Task to carry out: Say how many of the lines below contain the word "formation"; nothing else belongs in the answer.

========

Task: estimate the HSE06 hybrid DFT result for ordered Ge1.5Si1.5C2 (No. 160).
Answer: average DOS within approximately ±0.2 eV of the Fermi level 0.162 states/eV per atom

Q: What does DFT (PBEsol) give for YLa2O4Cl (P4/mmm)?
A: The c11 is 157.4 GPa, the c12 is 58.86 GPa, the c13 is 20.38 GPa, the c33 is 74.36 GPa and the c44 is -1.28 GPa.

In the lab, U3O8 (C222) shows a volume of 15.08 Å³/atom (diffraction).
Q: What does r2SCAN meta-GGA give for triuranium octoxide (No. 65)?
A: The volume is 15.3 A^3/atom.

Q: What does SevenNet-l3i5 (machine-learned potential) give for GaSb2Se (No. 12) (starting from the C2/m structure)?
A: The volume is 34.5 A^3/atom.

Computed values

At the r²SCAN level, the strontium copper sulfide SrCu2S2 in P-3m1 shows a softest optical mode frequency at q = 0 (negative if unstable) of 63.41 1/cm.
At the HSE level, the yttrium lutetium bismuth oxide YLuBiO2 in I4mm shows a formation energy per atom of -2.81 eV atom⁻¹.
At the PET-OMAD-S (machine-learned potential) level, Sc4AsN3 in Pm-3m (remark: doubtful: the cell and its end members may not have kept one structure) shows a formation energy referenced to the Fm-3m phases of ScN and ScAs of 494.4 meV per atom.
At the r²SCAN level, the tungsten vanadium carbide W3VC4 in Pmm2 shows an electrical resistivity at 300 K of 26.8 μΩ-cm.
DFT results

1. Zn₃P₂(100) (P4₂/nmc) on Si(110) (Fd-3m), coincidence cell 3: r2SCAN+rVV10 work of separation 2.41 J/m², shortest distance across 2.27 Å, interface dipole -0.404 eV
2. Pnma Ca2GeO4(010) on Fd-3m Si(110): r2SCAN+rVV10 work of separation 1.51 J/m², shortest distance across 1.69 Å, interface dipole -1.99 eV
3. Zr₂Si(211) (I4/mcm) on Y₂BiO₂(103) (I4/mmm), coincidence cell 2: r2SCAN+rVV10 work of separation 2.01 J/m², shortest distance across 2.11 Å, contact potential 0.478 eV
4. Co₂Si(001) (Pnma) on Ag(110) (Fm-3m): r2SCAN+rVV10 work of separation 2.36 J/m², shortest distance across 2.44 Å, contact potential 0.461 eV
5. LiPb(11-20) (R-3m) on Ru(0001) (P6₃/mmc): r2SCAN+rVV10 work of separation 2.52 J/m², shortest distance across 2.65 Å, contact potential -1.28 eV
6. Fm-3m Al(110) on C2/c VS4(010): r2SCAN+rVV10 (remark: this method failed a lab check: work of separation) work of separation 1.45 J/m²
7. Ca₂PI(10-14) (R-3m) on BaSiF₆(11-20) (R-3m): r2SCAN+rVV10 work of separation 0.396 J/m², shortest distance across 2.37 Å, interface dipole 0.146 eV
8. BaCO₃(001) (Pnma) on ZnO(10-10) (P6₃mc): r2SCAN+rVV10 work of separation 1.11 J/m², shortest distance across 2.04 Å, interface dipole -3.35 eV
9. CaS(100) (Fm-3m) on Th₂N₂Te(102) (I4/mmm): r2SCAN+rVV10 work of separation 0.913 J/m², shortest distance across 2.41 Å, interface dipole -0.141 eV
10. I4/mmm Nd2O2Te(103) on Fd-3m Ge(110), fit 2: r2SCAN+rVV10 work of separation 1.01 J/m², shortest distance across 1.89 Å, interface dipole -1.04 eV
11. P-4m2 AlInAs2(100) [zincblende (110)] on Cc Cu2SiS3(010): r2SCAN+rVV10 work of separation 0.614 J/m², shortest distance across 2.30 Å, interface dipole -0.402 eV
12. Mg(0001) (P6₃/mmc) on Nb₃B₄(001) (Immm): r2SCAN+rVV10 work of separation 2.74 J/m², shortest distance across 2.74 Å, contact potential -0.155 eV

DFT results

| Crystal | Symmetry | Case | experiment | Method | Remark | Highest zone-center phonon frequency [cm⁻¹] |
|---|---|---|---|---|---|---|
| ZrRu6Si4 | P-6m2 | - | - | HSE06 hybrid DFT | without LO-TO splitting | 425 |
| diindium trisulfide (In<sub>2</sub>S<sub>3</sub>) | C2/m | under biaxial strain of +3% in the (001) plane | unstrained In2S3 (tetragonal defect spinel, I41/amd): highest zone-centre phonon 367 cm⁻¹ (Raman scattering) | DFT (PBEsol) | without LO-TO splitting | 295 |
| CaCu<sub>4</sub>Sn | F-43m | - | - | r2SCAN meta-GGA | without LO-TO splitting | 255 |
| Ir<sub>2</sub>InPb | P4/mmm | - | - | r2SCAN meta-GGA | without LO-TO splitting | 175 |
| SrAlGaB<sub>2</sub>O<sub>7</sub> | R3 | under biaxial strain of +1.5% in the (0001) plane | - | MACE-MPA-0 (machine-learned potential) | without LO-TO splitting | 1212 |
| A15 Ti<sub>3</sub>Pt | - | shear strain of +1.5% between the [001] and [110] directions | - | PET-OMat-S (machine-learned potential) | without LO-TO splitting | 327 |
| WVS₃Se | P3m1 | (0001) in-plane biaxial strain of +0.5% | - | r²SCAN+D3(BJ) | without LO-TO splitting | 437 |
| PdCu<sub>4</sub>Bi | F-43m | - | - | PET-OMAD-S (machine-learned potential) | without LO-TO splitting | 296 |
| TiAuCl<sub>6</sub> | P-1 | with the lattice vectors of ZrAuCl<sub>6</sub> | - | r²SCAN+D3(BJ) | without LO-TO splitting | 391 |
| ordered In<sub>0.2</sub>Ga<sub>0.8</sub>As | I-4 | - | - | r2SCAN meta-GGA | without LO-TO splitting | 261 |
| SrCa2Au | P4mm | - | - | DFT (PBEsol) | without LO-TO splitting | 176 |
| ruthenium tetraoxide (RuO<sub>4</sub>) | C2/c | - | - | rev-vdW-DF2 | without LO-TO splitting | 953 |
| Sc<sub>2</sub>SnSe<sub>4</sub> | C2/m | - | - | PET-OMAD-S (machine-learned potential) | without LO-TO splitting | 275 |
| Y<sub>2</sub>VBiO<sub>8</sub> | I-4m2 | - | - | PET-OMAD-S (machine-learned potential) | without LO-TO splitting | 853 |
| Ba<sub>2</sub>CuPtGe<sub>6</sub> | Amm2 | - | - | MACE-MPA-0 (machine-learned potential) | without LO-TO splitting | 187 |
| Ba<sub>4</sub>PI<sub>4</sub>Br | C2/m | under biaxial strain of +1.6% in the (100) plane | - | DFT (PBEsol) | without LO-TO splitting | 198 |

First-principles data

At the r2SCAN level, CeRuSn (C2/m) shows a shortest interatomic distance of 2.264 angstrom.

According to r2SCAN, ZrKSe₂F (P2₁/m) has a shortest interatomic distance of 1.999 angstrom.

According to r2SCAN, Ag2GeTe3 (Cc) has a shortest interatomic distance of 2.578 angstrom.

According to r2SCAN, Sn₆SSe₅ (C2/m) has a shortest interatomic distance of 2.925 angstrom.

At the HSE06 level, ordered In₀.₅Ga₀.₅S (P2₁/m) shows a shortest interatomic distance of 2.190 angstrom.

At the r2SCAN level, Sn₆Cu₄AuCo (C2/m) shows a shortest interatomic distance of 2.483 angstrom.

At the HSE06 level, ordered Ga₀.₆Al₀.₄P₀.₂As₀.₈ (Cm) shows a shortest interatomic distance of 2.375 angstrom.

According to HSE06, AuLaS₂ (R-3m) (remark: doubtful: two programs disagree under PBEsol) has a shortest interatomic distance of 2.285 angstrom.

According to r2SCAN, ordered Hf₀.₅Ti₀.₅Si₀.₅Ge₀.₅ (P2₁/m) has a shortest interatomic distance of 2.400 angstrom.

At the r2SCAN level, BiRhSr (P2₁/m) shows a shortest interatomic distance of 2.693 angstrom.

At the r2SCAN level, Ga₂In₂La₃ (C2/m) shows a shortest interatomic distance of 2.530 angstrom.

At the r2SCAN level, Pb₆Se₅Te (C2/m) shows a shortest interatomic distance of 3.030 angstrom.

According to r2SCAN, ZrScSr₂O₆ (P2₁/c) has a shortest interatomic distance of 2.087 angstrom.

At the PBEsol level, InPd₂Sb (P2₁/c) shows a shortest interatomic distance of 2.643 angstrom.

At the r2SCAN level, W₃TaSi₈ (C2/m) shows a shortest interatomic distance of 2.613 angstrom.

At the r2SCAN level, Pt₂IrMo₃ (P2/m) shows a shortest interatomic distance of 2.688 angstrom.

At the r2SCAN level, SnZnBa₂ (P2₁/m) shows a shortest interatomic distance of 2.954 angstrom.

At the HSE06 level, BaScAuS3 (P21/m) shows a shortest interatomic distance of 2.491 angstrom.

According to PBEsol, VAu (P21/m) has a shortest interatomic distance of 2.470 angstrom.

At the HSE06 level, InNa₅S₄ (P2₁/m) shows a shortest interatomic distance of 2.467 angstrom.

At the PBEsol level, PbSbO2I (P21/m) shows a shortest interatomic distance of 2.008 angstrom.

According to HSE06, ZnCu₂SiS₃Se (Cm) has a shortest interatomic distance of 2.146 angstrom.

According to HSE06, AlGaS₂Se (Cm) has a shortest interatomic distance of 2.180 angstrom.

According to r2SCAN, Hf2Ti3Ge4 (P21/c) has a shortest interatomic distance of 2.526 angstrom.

========

Solution to the problem: 2